WHAT IS NEEDED:
In the forum thread below on Python lookup speed, what does the reply say mainly causes the performance difference?

Answering this question I faced an interesting situation 2 similar code snippets performed quite differently. I'm asking here just to understand the reason for that and to improve my intuition for such cases.
I'll adapt code snippets for Python 2.7 (In Python 3 the performance differences are the same).
from collections import OrderedDict
from operator import itemgetter
from itertools import izip
items = OrderedDict([('a', 10), ('b', 9), ('c', 4), ('d', 7), ('e', 3), ('f', 0), ('g', -5), ('h', 9)])
def f1():
return min(items, key=items.get)
def f2():
return min(items.iteritems(), key=itemgetter(1))[0]
from timeit import Timer
N = 100000
print(Timer(stmt='f1()', setup='from __main__ import f1').timeit(number = N))
print(Timer(stmt='f2()', setup='from __main__ import f2').timeit(number = N))
Output:
0.603327797248
1.21580172899
The first solution has to make lookups in OrderedDictionary
to get value
for each key
. Second solution just iterates through OrderedDictionary
key-value pairs, which have to be packed into tuples.
The second solution is 2 times slower.
Why is that?
I recently watched this video, where Raymond Hettinger says that Python tends to reuse tuples, so no extra allocations.
So, what does this performance issue boil down to?
I want to elaborate a bit on why I'm asking.
The first solution has dictionary lookup. It implies taking key
hash, then finding bin by this hash, then getting key from that bin (hopefully there will be no key collisions), and then getting value associated with that key.
The second solution just goes through all bins and yields all the keys in those bins. It goes through all the bins one-by-one without an overhead of calculation which bin to take. Yes, it has to access values associated with those keys, but the value is only one step from the key, while the first solution has to go through hash-bin-key-value chain to get the value when it needs it. Each solution has to get the value, the first one gets it through hash-bin-key-value chain, the second gets it following one more pointer when accessing key. The only overhead of the second solution is it has to store this value in the tuple temporary along with the key. It turns out that this storing is the major reason for the overhead. Still I don't fully understand why is it so, given the fact there is so-called "tuple reuse" (see the video mentioned above).
To my mind, the second solution has to save value along with the key, but it avoid us of having to make hash-bin-key calculation and access to get value for that key.
The performance differences is mainly caused by OrderedDict
. OrderedDict
uses dict
's get
and __getitem__
, but redefined its own __iter__
and iteritems
.
def __iter__(self):
'od.__iter__() iter(od)'
# Traverse the linked list in order.

DATA EXTRACTS:
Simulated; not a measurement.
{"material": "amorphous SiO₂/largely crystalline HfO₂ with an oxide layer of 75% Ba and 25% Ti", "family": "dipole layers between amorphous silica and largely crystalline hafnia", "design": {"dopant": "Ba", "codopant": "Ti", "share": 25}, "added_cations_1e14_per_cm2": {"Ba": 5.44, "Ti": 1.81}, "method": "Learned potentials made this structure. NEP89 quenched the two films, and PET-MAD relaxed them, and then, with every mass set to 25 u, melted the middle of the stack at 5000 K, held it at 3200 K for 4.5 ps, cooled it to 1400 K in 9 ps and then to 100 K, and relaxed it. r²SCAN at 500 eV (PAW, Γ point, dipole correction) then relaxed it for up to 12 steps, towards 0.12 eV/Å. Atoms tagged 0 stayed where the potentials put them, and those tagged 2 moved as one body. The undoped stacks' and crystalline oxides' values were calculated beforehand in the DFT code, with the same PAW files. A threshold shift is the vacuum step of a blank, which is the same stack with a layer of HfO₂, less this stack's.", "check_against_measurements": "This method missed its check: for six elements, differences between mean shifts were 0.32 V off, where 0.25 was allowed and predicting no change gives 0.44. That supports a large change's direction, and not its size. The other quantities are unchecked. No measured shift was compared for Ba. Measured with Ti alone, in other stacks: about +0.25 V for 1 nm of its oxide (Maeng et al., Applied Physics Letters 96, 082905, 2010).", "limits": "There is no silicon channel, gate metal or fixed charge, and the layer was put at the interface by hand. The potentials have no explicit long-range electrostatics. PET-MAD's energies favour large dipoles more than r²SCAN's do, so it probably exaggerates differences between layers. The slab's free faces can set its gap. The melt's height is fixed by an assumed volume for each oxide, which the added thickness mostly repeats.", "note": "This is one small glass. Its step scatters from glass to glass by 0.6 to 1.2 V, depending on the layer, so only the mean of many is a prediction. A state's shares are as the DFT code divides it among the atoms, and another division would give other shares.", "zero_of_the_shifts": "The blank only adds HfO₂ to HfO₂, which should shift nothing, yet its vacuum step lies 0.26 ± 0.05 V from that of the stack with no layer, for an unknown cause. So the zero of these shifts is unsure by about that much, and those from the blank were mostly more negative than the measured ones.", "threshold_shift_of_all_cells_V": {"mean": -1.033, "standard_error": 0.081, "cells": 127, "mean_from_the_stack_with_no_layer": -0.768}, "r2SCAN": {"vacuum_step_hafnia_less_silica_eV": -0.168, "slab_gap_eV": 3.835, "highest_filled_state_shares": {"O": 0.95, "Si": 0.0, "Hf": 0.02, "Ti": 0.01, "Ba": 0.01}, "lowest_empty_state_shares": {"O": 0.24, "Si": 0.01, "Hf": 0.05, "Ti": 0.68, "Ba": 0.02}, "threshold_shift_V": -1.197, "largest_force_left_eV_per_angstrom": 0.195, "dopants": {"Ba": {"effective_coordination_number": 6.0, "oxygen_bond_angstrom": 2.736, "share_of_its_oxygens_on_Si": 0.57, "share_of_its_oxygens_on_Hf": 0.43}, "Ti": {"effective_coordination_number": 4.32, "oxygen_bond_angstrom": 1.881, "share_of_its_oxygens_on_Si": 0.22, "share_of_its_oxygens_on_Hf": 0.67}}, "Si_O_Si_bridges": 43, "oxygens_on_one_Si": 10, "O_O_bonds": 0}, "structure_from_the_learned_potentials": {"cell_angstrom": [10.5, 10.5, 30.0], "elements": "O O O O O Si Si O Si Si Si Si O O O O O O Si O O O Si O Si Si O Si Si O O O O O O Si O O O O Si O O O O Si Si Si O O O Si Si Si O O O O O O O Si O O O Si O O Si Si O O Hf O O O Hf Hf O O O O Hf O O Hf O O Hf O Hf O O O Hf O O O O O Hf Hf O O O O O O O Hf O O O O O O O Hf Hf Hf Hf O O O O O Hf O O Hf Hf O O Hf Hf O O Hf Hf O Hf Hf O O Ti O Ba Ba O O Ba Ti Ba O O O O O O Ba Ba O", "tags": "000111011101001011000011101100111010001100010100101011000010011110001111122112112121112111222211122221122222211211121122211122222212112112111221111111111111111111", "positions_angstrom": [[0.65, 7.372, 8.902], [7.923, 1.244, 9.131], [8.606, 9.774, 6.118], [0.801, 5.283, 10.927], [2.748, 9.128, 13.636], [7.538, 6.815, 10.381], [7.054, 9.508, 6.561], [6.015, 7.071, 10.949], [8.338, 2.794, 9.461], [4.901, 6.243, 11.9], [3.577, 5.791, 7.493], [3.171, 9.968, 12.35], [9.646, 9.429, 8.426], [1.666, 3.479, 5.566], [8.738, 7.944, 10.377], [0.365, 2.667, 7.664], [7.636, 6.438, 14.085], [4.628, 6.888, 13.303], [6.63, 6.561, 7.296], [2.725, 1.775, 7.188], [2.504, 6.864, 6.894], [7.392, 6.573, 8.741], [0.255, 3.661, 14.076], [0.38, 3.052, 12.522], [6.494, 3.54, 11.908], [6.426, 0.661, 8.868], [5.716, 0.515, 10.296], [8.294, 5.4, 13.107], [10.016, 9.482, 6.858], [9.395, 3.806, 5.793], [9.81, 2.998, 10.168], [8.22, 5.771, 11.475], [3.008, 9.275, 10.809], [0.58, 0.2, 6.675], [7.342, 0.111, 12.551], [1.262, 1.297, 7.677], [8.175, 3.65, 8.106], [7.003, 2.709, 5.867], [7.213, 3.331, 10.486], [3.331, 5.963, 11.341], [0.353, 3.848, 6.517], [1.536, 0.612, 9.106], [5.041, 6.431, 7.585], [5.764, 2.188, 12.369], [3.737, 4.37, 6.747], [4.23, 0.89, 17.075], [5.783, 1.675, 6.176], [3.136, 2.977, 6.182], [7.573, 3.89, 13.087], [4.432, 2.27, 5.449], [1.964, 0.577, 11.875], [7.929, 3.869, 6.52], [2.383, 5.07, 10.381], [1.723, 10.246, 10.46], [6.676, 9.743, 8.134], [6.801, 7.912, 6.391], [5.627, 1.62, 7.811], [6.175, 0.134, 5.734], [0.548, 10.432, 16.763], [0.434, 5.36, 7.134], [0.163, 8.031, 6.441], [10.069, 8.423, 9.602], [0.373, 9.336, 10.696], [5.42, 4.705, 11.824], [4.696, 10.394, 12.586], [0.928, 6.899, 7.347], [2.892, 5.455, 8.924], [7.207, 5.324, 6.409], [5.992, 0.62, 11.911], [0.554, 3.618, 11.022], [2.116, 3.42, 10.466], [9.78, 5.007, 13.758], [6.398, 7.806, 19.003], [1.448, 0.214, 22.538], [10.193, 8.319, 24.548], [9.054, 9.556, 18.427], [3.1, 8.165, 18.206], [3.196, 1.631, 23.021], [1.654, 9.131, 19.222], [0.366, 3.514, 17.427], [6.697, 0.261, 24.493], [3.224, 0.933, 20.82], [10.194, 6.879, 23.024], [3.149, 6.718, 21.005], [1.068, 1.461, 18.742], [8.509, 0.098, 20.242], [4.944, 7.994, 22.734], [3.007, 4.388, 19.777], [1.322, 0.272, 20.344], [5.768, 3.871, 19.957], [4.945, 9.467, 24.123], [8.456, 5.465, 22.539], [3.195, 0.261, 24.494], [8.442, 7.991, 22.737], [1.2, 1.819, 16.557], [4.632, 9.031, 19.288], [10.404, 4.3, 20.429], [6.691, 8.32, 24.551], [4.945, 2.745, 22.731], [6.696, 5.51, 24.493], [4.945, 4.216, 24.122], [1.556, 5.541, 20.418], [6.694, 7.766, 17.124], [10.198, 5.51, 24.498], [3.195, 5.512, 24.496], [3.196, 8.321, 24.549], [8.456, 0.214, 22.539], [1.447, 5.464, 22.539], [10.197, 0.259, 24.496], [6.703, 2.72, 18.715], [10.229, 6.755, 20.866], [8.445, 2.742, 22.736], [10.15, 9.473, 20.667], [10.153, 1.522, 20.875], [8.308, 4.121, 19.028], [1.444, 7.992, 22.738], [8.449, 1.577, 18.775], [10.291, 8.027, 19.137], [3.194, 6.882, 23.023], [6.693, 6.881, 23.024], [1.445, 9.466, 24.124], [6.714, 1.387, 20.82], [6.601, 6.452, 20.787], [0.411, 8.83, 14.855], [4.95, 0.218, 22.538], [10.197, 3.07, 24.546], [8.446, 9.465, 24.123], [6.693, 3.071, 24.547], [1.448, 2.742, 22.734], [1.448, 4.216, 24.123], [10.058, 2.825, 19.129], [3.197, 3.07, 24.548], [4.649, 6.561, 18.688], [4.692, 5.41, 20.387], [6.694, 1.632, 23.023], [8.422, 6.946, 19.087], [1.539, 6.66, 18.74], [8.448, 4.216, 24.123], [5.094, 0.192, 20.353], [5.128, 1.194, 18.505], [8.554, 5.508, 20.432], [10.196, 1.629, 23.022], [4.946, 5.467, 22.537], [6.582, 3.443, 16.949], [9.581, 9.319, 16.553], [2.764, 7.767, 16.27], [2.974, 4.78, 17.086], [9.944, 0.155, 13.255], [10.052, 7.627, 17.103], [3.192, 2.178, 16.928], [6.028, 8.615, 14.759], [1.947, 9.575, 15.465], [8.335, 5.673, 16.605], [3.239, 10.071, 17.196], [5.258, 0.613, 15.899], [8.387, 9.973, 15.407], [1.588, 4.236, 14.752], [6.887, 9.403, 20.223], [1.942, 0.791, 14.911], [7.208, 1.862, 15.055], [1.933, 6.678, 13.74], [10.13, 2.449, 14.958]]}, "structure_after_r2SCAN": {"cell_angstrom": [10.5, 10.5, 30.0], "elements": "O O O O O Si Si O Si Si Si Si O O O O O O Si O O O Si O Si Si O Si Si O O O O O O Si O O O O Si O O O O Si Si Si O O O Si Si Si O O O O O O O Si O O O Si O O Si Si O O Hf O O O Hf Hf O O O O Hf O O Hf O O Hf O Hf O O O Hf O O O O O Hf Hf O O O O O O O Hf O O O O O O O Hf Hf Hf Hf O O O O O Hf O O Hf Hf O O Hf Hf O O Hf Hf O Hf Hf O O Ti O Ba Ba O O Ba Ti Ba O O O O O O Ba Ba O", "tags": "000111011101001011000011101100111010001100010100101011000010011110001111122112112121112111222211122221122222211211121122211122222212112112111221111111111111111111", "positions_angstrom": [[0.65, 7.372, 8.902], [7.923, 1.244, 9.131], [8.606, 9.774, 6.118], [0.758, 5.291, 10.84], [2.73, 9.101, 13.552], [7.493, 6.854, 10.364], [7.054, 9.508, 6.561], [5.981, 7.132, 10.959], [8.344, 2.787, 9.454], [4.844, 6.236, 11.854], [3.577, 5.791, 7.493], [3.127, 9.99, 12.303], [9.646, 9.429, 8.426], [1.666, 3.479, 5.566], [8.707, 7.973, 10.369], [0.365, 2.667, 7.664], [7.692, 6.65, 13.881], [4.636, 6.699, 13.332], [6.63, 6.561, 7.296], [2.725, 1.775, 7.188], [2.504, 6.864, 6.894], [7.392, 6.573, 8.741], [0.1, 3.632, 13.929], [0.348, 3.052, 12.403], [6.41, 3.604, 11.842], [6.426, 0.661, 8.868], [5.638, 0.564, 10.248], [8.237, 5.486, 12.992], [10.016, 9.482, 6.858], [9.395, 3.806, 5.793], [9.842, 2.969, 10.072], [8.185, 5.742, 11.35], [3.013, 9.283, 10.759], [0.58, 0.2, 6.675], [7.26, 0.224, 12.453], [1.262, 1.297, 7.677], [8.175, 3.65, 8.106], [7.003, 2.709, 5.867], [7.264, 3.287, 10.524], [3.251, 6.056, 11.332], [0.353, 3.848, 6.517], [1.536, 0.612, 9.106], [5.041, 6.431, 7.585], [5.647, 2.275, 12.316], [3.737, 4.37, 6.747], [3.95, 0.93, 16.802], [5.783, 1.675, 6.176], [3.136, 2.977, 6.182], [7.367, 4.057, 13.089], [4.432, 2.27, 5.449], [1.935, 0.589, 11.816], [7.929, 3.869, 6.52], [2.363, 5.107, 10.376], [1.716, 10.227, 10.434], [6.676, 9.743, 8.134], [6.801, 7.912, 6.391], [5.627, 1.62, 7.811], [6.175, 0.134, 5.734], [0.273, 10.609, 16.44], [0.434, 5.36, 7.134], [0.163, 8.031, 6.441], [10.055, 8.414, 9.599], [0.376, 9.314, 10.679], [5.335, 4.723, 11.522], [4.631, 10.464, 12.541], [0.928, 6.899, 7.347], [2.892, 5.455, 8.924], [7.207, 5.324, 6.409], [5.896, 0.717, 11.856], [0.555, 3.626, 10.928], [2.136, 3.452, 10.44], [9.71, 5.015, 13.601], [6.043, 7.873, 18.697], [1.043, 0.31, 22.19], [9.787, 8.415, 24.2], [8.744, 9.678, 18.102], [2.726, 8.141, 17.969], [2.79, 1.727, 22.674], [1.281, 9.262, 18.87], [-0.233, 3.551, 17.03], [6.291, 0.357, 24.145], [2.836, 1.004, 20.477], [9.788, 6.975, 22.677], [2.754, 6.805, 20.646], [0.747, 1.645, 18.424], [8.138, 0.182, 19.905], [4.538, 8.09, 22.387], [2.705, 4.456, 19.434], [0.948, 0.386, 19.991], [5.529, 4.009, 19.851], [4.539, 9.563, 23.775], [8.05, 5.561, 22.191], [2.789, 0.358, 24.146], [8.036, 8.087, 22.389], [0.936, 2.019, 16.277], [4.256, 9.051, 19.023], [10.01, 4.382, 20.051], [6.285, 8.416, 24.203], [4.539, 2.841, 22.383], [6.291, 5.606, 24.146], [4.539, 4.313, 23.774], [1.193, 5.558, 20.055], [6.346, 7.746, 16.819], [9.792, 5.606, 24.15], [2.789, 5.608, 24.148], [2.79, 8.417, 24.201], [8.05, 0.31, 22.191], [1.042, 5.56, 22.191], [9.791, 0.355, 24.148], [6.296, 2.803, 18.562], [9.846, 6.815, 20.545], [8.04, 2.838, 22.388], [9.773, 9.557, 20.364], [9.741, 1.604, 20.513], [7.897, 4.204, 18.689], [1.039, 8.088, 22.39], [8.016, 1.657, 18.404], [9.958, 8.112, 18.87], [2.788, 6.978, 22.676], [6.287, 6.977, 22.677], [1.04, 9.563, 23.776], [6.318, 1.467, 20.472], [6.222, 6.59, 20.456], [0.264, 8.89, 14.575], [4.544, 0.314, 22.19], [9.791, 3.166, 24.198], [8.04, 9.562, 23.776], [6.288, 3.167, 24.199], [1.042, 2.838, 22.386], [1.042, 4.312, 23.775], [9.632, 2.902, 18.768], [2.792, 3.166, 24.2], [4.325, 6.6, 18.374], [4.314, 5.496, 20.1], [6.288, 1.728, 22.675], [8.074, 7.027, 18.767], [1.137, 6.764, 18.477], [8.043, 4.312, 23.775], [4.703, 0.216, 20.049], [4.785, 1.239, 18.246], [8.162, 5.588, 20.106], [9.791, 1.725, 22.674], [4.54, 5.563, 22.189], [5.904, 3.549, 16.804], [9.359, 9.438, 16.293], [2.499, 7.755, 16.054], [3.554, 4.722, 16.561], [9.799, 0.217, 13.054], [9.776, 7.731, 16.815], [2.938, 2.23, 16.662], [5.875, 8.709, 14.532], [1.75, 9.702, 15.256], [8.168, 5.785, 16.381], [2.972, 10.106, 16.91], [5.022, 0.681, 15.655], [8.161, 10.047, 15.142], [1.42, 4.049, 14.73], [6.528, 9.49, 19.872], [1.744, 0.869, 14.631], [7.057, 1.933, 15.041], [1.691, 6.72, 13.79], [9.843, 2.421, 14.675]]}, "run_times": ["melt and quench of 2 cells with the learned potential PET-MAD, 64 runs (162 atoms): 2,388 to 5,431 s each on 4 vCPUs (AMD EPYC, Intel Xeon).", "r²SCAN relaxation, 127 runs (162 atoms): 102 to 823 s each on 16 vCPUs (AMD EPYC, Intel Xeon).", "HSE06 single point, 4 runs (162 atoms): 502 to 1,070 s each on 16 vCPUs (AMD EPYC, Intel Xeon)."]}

==

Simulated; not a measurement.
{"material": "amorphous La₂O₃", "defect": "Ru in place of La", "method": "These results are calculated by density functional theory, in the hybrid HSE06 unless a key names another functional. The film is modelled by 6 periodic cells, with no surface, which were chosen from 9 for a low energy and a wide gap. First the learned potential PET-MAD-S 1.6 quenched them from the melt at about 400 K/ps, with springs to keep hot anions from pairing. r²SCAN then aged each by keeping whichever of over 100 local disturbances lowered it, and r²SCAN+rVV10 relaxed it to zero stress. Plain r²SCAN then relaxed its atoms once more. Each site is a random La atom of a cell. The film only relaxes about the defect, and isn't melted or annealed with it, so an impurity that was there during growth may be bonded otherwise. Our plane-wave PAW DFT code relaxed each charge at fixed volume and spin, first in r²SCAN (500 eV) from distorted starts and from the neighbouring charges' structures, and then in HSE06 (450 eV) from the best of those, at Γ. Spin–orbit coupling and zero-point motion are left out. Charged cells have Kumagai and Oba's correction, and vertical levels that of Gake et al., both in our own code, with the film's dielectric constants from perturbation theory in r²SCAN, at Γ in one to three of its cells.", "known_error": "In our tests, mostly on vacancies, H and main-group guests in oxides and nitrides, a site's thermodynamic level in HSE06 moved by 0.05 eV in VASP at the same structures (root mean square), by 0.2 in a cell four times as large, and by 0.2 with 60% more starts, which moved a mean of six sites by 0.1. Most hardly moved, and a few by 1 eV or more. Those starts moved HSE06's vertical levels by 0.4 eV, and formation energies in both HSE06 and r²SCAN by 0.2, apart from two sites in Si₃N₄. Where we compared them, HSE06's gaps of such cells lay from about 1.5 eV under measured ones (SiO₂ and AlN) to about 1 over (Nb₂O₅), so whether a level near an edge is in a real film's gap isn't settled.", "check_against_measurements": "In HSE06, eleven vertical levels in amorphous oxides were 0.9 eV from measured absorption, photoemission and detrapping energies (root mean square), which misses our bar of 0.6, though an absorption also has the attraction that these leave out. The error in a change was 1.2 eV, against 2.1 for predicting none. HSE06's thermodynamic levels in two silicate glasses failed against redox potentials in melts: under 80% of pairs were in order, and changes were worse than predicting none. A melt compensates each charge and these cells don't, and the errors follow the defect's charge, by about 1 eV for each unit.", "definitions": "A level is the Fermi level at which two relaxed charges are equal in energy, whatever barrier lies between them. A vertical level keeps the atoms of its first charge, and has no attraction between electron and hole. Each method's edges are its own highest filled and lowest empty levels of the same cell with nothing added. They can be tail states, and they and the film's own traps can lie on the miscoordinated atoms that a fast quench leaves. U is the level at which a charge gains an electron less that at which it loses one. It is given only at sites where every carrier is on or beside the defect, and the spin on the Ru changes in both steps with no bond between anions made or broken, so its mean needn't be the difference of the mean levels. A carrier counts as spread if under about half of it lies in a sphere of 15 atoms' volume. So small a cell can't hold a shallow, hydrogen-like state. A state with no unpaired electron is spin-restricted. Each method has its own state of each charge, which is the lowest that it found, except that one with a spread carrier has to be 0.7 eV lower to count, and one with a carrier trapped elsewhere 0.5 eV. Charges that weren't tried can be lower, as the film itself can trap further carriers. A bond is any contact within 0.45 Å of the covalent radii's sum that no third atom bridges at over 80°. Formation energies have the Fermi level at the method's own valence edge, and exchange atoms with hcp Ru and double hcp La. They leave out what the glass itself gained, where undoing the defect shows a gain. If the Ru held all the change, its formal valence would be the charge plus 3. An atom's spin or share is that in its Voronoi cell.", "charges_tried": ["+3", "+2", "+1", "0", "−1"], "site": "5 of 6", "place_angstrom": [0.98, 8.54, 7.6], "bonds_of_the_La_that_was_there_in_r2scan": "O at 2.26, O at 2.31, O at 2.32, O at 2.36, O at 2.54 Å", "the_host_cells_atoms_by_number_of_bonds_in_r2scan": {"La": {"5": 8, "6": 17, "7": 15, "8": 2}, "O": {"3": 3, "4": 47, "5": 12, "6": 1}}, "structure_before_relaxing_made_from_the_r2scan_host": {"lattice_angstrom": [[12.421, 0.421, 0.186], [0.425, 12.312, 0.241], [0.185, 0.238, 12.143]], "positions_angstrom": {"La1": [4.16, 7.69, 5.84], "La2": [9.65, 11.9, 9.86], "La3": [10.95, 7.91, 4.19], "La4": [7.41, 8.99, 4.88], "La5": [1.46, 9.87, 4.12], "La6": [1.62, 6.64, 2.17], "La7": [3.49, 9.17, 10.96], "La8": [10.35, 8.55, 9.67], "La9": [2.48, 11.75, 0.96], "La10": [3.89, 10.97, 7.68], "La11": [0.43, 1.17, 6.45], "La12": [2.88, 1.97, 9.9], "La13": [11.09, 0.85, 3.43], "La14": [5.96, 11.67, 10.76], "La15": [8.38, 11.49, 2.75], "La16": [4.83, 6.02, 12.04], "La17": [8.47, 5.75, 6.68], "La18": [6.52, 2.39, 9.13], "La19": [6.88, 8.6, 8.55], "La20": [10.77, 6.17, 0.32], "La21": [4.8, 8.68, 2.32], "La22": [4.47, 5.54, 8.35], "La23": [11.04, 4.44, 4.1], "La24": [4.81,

EXPECTED ANSWER:
OrderedDict, which uses dict's get and __getitem__ but redefines its own __iter__ and iteritems.